Our attorneys assist managers of limited liability companies in order to prevent damages from liability claims on a regular basis. They also assist with liability claims in and outside the court room. Many of such cases are settled by countering the accusations or by settling with e.g. a receiver.
Various grounds for board liability are, a.o.:
When a manager makes a commitment on behalf of the corporation with the knowledge or when he should have known or understood that the corporation could not meet up with the commitment, the manager risks personal liability. This also applies to situations when the corporation cannot follow through on this commitment within a reasonable period. In such a situation, the manager commits a wrongful act against the other party. The crucial factor in this respect is the ‘knowledge’ of the manager at the time of the commitment. This is laid down in the so-called ‘Beklamel-norm’, derived from case law of the Supreme Court of the Netherlands.
Collection of State Taxes Act Law
Wage tax & sales tax
Case law prescribes that a corporation must notify the tax authorities within two weeks after the tax assessment notice has been received on its incapability to pay wage or sales taxes. When no notification is issued this incapability is presumed to be the result of mismanagement. This presumption can only be refuted by the manager who can prove that the untimely notification cannot be blamed on him.

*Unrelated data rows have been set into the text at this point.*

## the reaction CCHCHCH(C)O* → CCHCHCHO* + C* on Ru(10-11)
rev-vdW-DF2 results
remark: not checked against measurements
ΔE_rxn (species adsorbed separately): -1.20 eV

## elementary step H2* → 2H* on Mo(110) in the presence of 7.1 CO* per nm², cell cross-section 1.12 nm^2
RPBE//rev-vdW-DF2 results
remark: not checked against measurements
ΔE_rxn (species adsorbed separately): -0.78 eV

DFT results

CoCuAl (space group #6); GGA-PBE; heat of formation -0.11 eV/atom
VMoS4 (space group #187); PBE+D3(BJ); heat of formation -1.01 eV/atom
Fe4Co5Pt (space group Cmmm); LDA (remark: doubtful: it includes the strain energy of another functional's geometry); heat of formation 0.12 eV/atom
Al6P3As2Sb (space group #8); LDA (remark: doubtful: it includes the strain energy of another functional's geometry); heat of formation -0.45 eV/atom
ErNbO2 (space group #166); SevenNet-l3i5 (machine-learned potential); heat of formation -2.10 eV/atom
Li3Cr3CoO8 (space group C2/m); PBE+U; heat of formation -2.17 eV/atom
Sr2ZrSnO6 (space group #123); GGA-PBE; heat of formation -2.74 eV/atom
ordered Hf0.5Zr0.5SiO4 (space group #12); r²SCAN+D3(BJ) (remark: doubtful: it includes the strain energy of another functional's geometry); heat of formation -3.16 eV/atom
DFT (PBEsol) gives ordered Nb3Mo0.25W0.75 (space group I4/mmm, tetragonal) (-1% biaxial strain in the (001) plane) a density of electronic states g(E) within roughly 0.4 eV on either side of the Fermi level of 1.064 states/eV per atom, an E_strained − E_unstrained of 3.943 meV atom⁻¹ and an average of the two in-plane principal stresses (tension taken as positive) of -3.234 GPa.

To sum up: notify the tax authorities when the corporation is not able to pay, because otherwise you have to pay those authorities yourself!
Dilemma: The tax authorities sometimes chooses to apply for bankruptcy when a notification of insolvency is issued. Not issuing a notification to the tax authorities however is also punished severely. Lesson: do not use the tax authorities as a bank when you encounter payment problems. This can save you quite some trouble. When a bankruptcy seems likely, first pay the tax authorities.
When a manager knows or should know that the corporate tax cannot be satisfied, the manager should think of applying for bankruptcy on behalf of the company. Otherwise personal liability could be the result.
Mismanagement against the corporation
Whether certain acts can juridically constitute mismanagement is regularly estimated wrong by managers. Mismanagement is only established when no reasonably acting manager, capable of fulfilling the tasks, would have acted the way this specific manager has done. Examples of mismanagement are conduct in violation of the corporation goal or an illegitimate transfer of assets.